◆ **Task instructions**:
Check the three statements against the text about chefs on TV below. For each one, write yes if it agrees with the text or no if it does not, and quote the deciding words exactly.
1. Scott Pampuch is hosting the first season of In Search of Food.
2. Ovation TV is channel 291 on Dish.
3. The bread at Girl & the Goat is baked outside the restaurant.

◆ **Passage**:
BEGIN

I would love to host at TV show that involved food. Some kind of game show or reality show would be awesome. But the trend in Food TV is all about the real chef as television star… and let’s be honest, I don’t even qualify as a real cook.
What’s exciting about this trend is that the chefs on TV are the real deal. We all know about Andrew Zimmern’s success—he’s trying to reposition himself as a chef, rather than a guy who eats bizarre food. Of course, Zimmern is a chef, with an impressive catalog of recipes and life experience in kitchens.
Scott Pampuch is going national next week. He’s hosting the second season of In Search of Food, which launches on Ovation TV Monday, April 16. What’s Ovation TV, you wonder? Beats me. It’s channel 161 on Comcast, 274 on DirecTV, 291 on Dish, so there’s that.
Pampuch is one of the most impressive talkers I’ve ever met, and that’s saying something. I’ve always thought he should have a show, and In Search of Food will be true to his career mission of pushing real, local food. The first episode is in Boulder, Colorado, where he’s challenged to prepare school lunch for 1000 school kids on a budget of $1.15 per kid.
Personally, I think we obsess too much about school lunch—I don’t think our kids are obese because of what they eat at lunch, it’s what they eat at home that’s the issue—but the lunch discussion can get people to think more about what they’re doing overall. But I digress.
Scott created Corner Table Restaurant, and sold it, he launched Tour de Farm here, and discontinued it this summer. Now he’s working at Minnesota Valley Country Club, and I can’t wait for fancy member to invite me to join them for dinner.
In the food world, TV is a controversial subject, because a lot of chefs feel that food television has created annoying diners. One chef told me he can always tell if a diner is a Top Chef viewer, because the complaints come pouring into the kitchen—often inaccurate complaints. What I like to see is when a chef goes on TV, and then uses that fame to launch killer restaurants.
We just visited Chicago, where Top Chef winner Stephanie Izard has an amazing restaurant called Girl & the Goat. The bread is baked fresh in the restaurant every day, the meat is butchered in-house, and much of the food is sourced from local farms.
The vibe reminds me of Butcher & the Boar—casual environment with precise, fantastic cooking, meant to be shared with a group. We loved the hiramasa crudo with crisp pork belly and a pop of chili aioli. The pork shank (right) was gorgeous, with a broccoli-kohlrabi kimchee! The Pig Face (below, left) has a sunny side egg, a nice strong tamarind flavor, all roasted in a wood oven.

END

◆ **Given information**:
BEGIN

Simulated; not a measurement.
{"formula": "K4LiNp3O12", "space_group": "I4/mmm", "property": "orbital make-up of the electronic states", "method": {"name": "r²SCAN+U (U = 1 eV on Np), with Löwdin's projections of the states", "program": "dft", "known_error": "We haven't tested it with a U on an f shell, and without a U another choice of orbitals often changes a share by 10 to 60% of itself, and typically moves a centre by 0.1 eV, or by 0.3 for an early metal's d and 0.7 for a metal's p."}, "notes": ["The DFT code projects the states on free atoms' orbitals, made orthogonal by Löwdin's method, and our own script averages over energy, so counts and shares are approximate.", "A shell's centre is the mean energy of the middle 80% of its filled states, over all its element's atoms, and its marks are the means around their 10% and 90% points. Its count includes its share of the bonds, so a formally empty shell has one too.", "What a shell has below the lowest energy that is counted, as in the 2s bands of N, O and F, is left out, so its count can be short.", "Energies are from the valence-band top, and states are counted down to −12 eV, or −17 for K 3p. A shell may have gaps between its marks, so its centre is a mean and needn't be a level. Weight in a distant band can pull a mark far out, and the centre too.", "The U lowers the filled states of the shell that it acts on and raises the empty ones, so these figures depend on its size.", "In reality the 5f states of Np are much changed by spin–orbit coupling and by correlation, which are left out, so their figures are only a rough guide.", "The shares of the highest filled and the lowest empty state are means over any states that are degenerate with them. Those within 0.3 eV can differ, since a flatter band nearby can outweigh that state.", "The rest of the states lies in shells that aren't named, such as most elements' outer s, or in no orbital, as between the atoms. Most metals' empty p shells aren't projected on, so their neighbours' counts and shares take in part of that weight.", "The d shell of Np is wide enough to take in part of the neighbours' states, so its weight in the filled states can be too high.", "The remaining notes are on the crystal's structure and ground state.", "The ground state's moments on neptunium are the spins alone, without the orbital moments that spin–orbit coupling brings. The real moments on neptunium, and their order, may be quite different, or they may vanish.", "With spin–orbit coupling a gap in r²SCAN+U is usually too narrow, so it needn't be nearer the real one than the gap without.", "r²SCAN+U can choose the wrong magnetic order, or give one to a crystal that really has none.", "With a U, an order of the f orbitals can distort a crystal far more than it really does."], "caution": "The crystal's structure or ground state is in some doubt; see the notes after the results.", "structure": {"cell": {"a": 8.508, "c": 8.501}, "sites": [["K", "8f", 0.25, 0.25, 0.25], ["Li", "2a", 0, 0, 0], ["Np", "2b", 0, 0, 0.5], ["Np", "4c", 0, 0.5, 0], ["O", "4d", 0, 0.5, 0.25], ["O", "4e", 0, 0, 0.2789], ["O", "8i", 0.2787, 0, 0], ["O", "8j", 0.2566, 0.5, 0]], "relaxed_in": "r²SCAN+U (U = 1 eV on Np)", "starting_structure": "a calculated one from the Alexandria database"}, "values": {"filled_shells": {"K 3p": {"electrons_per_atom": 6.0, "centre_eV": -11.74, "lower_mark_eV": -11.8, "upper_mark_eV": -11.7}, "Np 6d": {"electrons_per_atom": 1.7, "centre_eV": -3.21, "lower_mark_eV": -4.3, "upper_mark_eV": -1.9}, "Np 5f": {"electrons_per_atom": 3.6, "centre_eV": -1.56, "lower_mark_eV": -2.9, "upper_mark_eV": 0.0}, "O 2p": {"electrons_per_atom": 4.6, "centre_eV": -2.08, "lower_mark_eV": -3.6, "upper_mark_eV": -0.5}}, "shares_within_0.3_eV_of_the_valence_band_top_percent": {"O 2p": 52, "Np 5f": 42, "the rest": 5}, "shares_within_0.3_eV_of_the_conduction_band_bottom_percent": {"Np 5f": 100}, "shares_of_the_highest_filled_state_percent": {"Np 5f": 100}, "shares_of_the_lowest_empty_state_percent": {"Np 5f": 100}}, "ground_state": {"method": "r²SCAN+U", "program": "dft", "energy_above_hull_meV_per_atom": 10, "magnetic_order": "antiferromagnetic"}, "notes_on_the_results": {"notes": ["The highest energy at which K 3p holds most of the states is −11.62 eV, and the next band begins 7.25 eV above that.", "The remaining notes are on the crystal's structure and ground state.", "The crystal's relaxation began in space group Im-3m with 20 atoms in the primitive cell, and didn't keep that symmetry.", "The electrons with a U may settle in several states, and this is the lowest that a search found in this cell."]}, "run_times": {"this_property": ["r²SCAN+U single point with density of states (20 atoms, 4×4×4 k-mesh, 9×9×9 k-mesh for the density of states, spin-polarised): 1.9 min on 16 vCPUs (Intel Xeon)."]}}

END

◆ **Result of this exercise**:
1. No: "He’s hosting the second season of In Search of Food"
2. Yes: "It’s channel 161 on Comcast, 274 on DirecTV, 291 on Dish"
3. No: "The bread is baked fresh in the restaurant every day"